Finding and Listing Duplicate Words in a Plain Text file

Finding and Listing Duplicate Words in a Plain Text file - linux

I have a rather large file that I am trying to make sense of.
I generated a list of my entire directory structure that contains a lot of files using the du -ah command.
The result basically lists all the folders under a specific folder and the consequent files inside the folder in plain text format.
eg:
4.0G ./REEL_02/SCANS/200113/001/Promise Pegasus/BMB 10/RED EPIC DATA/R3D/18-09-12/CAM B/B119_0918NO/B119_0918NO.RDM/B119_C004_0918XJ.RDC/B119_C004_0918XJ_003.R3D
3.1G ./REEL_02/SCANS/200113/001/Promise Pegasus/BMB 10/RED EPIC DATA/R3D/18-09-12/CAM B/B119_0918NO/B119_0918NO.RDM/B119_C004_0918XJ.RDC/B119_C004_0918XJ_004.R3D
15G ./REEL_02/SCANS/200113/001/Promise Pegasus/BMB 10/RED EPIC DATA/R3D/18-09-12/CAM B/B119_0918NO/B119_0918NO.RDM/B119_C004_0918XJ.RDC
Is there any command that I can run or utility that I can use that will help me identify if there is more than one record of the same filename (usually the last 16 characters in each line + extension) and if such duplicate entries exist, to write out the entire path (full line) to a different text file so i can find and move out duplicate files from my NAS, using a script or something.
Please let me know as this is incredibly stressful to do when the plaintext file itself is 5.2Mb :)

Split each line on /, get the last item (cut cannot do it, so revert each line and take the first one), then sort and run uniq with -d which shows duplicates.
rev FILE | cut -f1 -d/ | rev | sort | uniq -d

I'm not entirely sure what you want to achieve here, but I have the feeling that you are doing it in a difficult way anyway :) Your text file seems to contain spaces in files which make it hard to parse.
I take it that you want to find all files whose name is duplicate. I would start with something like:
find DIR -type f -printf '%f\n' | uniq -d
That means
DIR - look for files in this directory
'-type f' - print only files (not directories or other special files)

▶ [What to produce]: In the thread on duplicate words in a plain text file, which command did the asker use to generate the list of the directory structure?

▶ [Source material]:
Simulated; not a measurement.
{"formula": "BN", "space_group": "R3m", "property": "refractive index and optical absorption", "method": {"name": "r²SCAN+rVV10 by independent particles, moved to HSE06's gap, without excitons, local fields, phonons or spin–orbit coupling", "program": "dft", "known_error": "In our tests on 54 crystals with direct gaps over 1.2 eV, it missed the refractive index measured below the gap by 3% on average, while Abbe numbers were about a quarter too high, and absorption near the edge was often only half the measured."}, "notes": ["Local fields would lower the index and the absorption most for light polarised perpendicular to its layers. In our tests on four layered semiconductors, that index less the one within the layers was 0.2 to 0.6 too high, so a large birefringence may be half the real one, and a small one many times too small or of the wrong sign.", "Coordinates of k are in the reciprocal axes of the conventional cell.", "The remaining notes are on the crystal's structure and ground state.", "The gap in r²SCAN+rVV10 is typically 20 to 30% too narrow, by our tests."], "structure": {"cell": {"a": 2.5, "c": 9.759}, "sites": [["B", "3a", 0, 0, 0], ["N", "3a", 0, 0, 0.333]], "relaxed_in": "r²SCAN+rVV10", "starting_structure": "a calculated one from the Open Quantum Materials Database"}, "values": {"refractive_index_at_long_wavelengths": 1.94, "electronic_permittivity": 3.76, "refractive_index_at_589_nm": 1.98, "refractive_index_at_589_nm_by_polarisation": {"across c": 2.1, "along c": 1.7}, "birefringence_at_long_wavelengths": 0.369, "birefringence_at_589_nm": 0.398, "abbe_number": 35, "onset_of_direct_absorption_at_1_per_μm_eV": 6.11, "onset_above_band_gap_eV": 0.7, "onset_of_direct_absorption_at_10_per_μm_eV": 6.11, "direct_absorption_at_589_nm_per_μm": 0, "efficiency_of_an_ideal_solar_cell_0.5_μm_thick_by_direct_absorption_percent": 0.0}, "measured": ["Measured on BN (F-43m): electronic permittivity 4.5.", "Measured on BN (phase not stated): electronic permittivity 4.5 (optical dielectric constant).", "Measured on BN (cubic, F-43m): refractive index 2.12.", "Measured on BN (P63/mmc): refractive index 2.0501 (single crystal, at 589 nm, in the basal plane, imaging spectroscopic ellipsometry).", "Measured on BN (phase not stated): refractive index 2.05 (along c, at 540-3540 GHz).", "Measured on BN (phase not stated): refractive index 2.1 (long-wavelength electronic limit).", "Measured on BN (hexagonal (h-BN), P63/mmc): refractive index 2.1 (in the basal plane).", "Measured on BN (P63/mmc): refractive index 1.5364 (single crystal, at 589 nm, along c, imaging spectroscopic ellipsometry).", "Measured on BN (phase not stated): refractive index 2.0727 (at 1.22364e+06 nm, at 245 GHz).", "Measured on BN (hexagonal layered (hBN), P63/mmc): size of the birefringence 0.9 (single crystal, at 250 nm, optically negative, imaging spectroscopic ellipsometry)."], "ground_state": {"method": "r²SCAN+rVV10", "program": "dft", "energy_above_hull_meV_per_atom": 0, "magnetic_order": "none"}, "notes_on_the_results": {"notes": ["Every transition is moved up by 0.79 eV, which makes the least direct gap 6.11 eV, as in HSE06. The band gap in HSE06 is 5.40 eV, and without phonons nothing is absorbed between the two.", "The transition across r²SCAN+rVV10's least direct gap, at a point near k = (0.34, 0.32, 0.48), is allowed: its Kane energy 2|p|²/m is 5.76 eV, as a mean over polarisations (8.3 across c and 0.67 along c).", "Up to 13 eV, the mean ε₂, smoothed by 0.1 eV, has peaks of 8.5 at 6.9 eV and 3.0 at 11.2 eV.", "The onsets share the error of HSE06's gap. In our tests on crystals other than halides to which it gave 4 to 6 eV, HSE06 missed 14 measured band gaps by 0.4 eV on average, nearly always too narrow, and 28 edges of absorption by as much, either way.", "The remaining notes are on the crystal's structure and ground state.", "The crystal's relaxation began in space group Cm with 2 atoms in the primitive cell, and ended within 0.03 Å of the higher symmetry of space group R3m."]}, "run_times": {"this_property": ["HSE06 single point with band energies (2 atoms, 300 k-points, bands at 8 k-points): 6 s on 16 vCPUs (AMD EPYC).", "r²SCAN+rVV10 single point with independent-particle optics (2 atoms, 968 k-points, 10 bands, k·p interpolation between the k-points): 12 s on 4 vCPUs (AMD EPYC).", "r²SCAN+rVV10 single point with independent-particle optics (2 atoms, 968 k-points, 1 k-point for the optics, 5 empty bands): 5 s on 4 vCPUs (AMD EPYC).", "Together these used 2.7 vCPU-minutes."]}}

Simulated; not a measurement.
{"formula": "LaFe9Ge4", "space_group": "I4/mcm", "property": "relaxed structure and formation energy", "method": {"name": "r²SCAN", "program": "dft", "known_error": "On magnetic metals in our tests, it missed measured formation enthalpies by 0.08 eV per atom and volumes by 2% on average. Its competing phases and elements may have used any of our builds. Put on one zero, their energies agreed within 0.13 meV per atom in nine of ten, but about one magnetic run in fifty ended in another state."}, "notes": ["A learned potential took the relaxation's first steps, and DFT finished it. No distortion of lower symmetry was looked for, except any that an order of spins or orbitals brings, so the crystal may be unstable against one.", "The hull is built from a list of measured and predicted phases of these elements, in the same method. Most of those were relaxed by a learned potential and then loosely by DFT, which in a few left the potential's cell as it was.", "In our tests the cohesive energies of 22 transition metals missed by 0.4 eV per atom on average, and a compound carries its elements' errors in proportion.", "The states at the Fermi level are averaged over about 0.1 eV.", "A label such as Fe1 counts that element's sites, in the structure's order.", "The formation energy is relative to double hcp La, ferromagnetic bcc Fe and diamond Ge.", "Our list of phases has no other structure of this formula, so none was compared.", "r²SCAN puts the magnetic metals Cr, Fe and Co too low in energy beside many of their compounds, so one that has been made can seem unstable, most of all where that element is among its competing phases. In our tests, the formation energies of CoSb, Co₂P, Zr₂Co, HfCo₂, FeGe, FeSi and Cr₃Si lay about 0.1 to 0.2 eV per atom above measured ones, but those of Pt's alloys with Cr or Fe (CrPt₃, FePt, FePt₃ and Fe₃Pt) lay about as far below.", "r²SCAN can give a metal moments that are too large, or that the real one lacks, and can choose the wrong order."], "structure": {"cell": {"a": 8.232, "c": 12}, "sites": [["La", "4a", 0, 0, 0.25], ["Fe", "4d", 0, 0.5, 0], ["Fe", "16k", 0.0623, 0.2041, 0], ["Fe", "16l", 0.1109, 0.6109, 0.3248], ["Ge", "16l", 0.1814, 0.6814, 0.1255]], "relaxed_in": "r²SCAN", "before_relaxation": {"source": "a calculated one from the Alexandria database", "space_group": "I4/mcm", "cell": {"a": 8.102, "c": 11.874}, "sites": [["La", "4a", 0, 0, 0.25], ["Fe", "4d", 0, 0.5, 0], ["Fe", "16k", 0.0626, 0.2014, 0], ["Fe", "16l", 0.1119, 0.6119, 0.3249], ["Ge", "16l", 0.1816, 0.6816, 0.1264]]}}, "values": {"formation_energy_eV_per_atom": -0.18, "energy_above_hull_meV_per_atom": 38, "cohesive_energy_eV_per_atom": 4.57, "band_gap_eV": 0.0, "states_at_fermi_level_per_eV_per_atom": 0.61, "unenhanced_sommerfeld_coefficient_mJ_per_K2_per_mol_of_atoms": 1.45, "density_g_per_cm3": 7.61, "volume_Å3_per_atom": 14.52, "magnetic_order": "ferromagnetic", "kind_of_order_is_decided_in_this_method": true, "net_moment_μB_per_formula_unit": 23.88, "dimensions_of_bonding": 3, "is_polar": false, "nearest_neighbours_Å": {"Fe–Fe": 2.47, "Fe–Ge": 2.49, "La–Ge": 3.37}, "neighbours": {"La": "8 Ge at 3.37 Å and 16 Fe (8 at 3.45 and 8 at 3.48 Å)", "Fe1": "8 Fe (4 at 2.47 and 4 at 2.49 Å) and 4 Ge at 2.59 Å [icosahedron]", "Fe2": "6 Fe at 2.48 to 2.72 Å, 4 Ge (2 at 2.60 and 2 at 2.68 Å) and 2 La at 3.48 Å", "Fe3": "6 Fe at 2.47 to 2.63 Å, 4 Ge (1 at 2.49, 1 at 2.53 and 2 at 2.55 Å) and 2 La at 3.45 Å", "Ge": "9 Fe at 2.49 to 2.68 Å, 1 Ge at 3.01 Å and 2 La at 3.37 Å"}, "lowest_mixture_of_other_formulas": [{"formula": "Fe3Ge", "space_group": "Pm-3m", "share_of_atoms": 0.571, "formation_energy_eV_per_atom": -0.075, "structure_is_from": "the Materials Project"}, {"formula": "Fe9Ge", "space_group": "C2/m", "share_of_atoms": 0.238, "formation_energy_eV_per_atom": -0.05, "structure_is_by_analogy": true}, {"formula": "La3Ge5", "space_group": "Fdd2", "share_of_atoms": 0.191, "formation_energy_eV_per_atom": -0.855, "structure_is_from": "the Materials Project"}], "energy_above_that_mixture_meV_per_atom": 38}, "notes_on_the_results": {"notes": ["The relaxed crystal is itself among the listed phases, one built by analogy."]}, "run_times": {"relaxation_and_ground_state": ["The learned potential PET-OMat, first guess at the structure, which DFT may not use (28 atoms): 12 s on 4 vCPUs (Intel Xeon).", "r²SCAN single point, 2 runs (28 atoms): 34 s (3×3×3 k-mesh, spin-polarised) and 37 s (75 k-points, light settings) on 4 vCPUs (Intel Xeon).", "r²SCAN single point, 25 runs (spin-polarised): from 6 s (28 atoms, 75 k-points, light settings) to 1.7 min (112 atoms, 18 k-points, light settings) on 16 vCPUs, summing to 14 min.", "r²SCAN relaxation, 5 runs (spin-polarised): from 42 s (28 atoms, 5×5×5 k-mesh, 6 steps) to 6.7 min (28 atoms, 5×5×5 k-mesh, 12 steps) on 16 vCPUs, summing to 13 min.", "r²SCAN single point with band energies (28 atoms, 6×6×6 k-mesh, bands at 59 k-points, spin-polarised): 1.7 min on 16 vCPUs (Intel Xeon).", "Together these used 7.6 vCPU-hours."]}}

▶ [Exercise result]: The du -ah command.